ReleaseEngineering/How To/Restart Buildbot Masters
We occasionally need to restart buildbot masters for various reasons:
- upgrades to the underlying OS
- gradual increase in memory usage over time, leading to reduced master performance
If you need to restart a single master by hand, here's the sequence you should follow:
- disable the master in slavealloc. This prevents the master from taking more slave connections while you're waiting for it to shutdown.
- click the "Clean Shutdown" button on the web interface for the given master, e.g. http://buildbot-master82.bb.releng.scl3.mozilla.com:8001/
- wait for the jobs currently running on that master to complete. You can track progress by searching in-page for "Running" on the master's buildslaves page, e.g. http://buildbot-master82.bb.releng.scl3.mozilla.com:8001/buildslaves?no_builders=1
- once the master is shutdown, perform whatever upgrades are required, etc.
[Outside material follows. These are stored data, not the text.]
* WSTe [Imm2, orthorhombic], two-dimensional (2D) nanosheet, 2 ML: PET-OMAD-S+D3(BJ) (machine-learned potential) cleaving energy 1.0 J/m²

Calculated properties

Crystal  Symmetry  Method  Result
calcium vanadium oxide CaVO3  P-1  r2SCAN+U  Ca-site V_zz 1.43 ×10²¹ V/m²; EFG asymmetry parameter η at the Ca site 0.99; magnitude of C_Q(Ca) 1.41 MHz; highest nuclear quadrupole resonance frequency of calcium 0.271 MHz; V-site V_zz 3.43 ×10²¹ V/m²; EFG asymmetry parameter η at the V site 0.94
CuIn2Se3S  P1  r2SCAN+rVV10  Cu-site V_zz -2.24 ×10²¹ V/m²; EFG asymmetry parameter η at the Cu site 0.69; magnitude of C_Q(Cu) 11.9 MHz; highest nuclear quadrupole resonance frequency of copper 6.42 MHz; S-site V_zz -8.32 ×10²¹ V/m²; EFG asymmetry parameter η at the S site 0.39
Ca2ZnAl7 intermetallic  P-4m2  DFT (r2SCAN)  Ca-site V_zz 0.96 ×10²¹ V/m²; EFG asymmetry parameter η at the Ca site 0.13; magnitude of C_Q(Ca) 0.947 MHz; highest nuclear quadrupole resonance frequency of calcium 0.203 MHz; Zn-site V_zz -2.74 ×10²¹ V/m²; EFG asymmetry parameter η at the Zn site 0.00
Ca3PtSn3Bi2 intermetallic  P-62m  r2SCAN+rVV10  Bi-site V_zz -71.5 ×10²¹ V/m²; EFG asymmetry parameter η at the Bi site 0.00; magnitude of C_Q(Bi) 729 MHz; highest nuclear quadrupole resonance frequency of bismuth 122 MHz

- restart the master. NOTE: buildbot masters are configured to restart buildbot automatically on boot, so if you reboot the master, buildbot will restart itself. To restart manually:
xebec:buildduty ccooper$ ssh cltbld@buildbot-master82 Unauthorized access prohibited [email@example.com ~]$ cd /builds/buildbot/build1/ [firstname.lastname@example.org build1]$ make start
- re-enable the master in slavealloc.
The above actions have been encapsulated into a script: https://hg.mozilla.org/build/tools/file/default/buildfarm/maintenance/restart_masters.py. The script is setup to run on buildduty-tools.srv.releng.usw2.mozilla.com, located at /home/buildduty/restart_masters/ under buildduty's account.
The wrapper script /home/buildduty/restart_masters.sh is used to update repositories and call restart_masters.py. The latter will prompt for the usernames and passwords it needs (ldap for slavealloc, cltbld and root for ssh).
Here is an example invocation:
# ssh -A buildduty@buildduty-tools $ screen -R restart_masters $ /home/buildduty/restart_masters.sh
You can enter nonsense for the cltbld and root passwords because key auth is used. Forwarding your ssh agent is required for ssh access to the masters. If you use a timeout make sure it's sufficiently long for the script to repeat, but don't leave it running indefinitely. NB: rebooting masters by adding the -r arg to restart_masters.py is non-functional because root logins are disabled.
You can send a SIGUSR1 to restart_masters.py to prompt an extra progress report; allow time for the current status check to complete first.
The above script requires sensitive credentials that shouldn't be stored on disk. For now, we're still running this script by hand.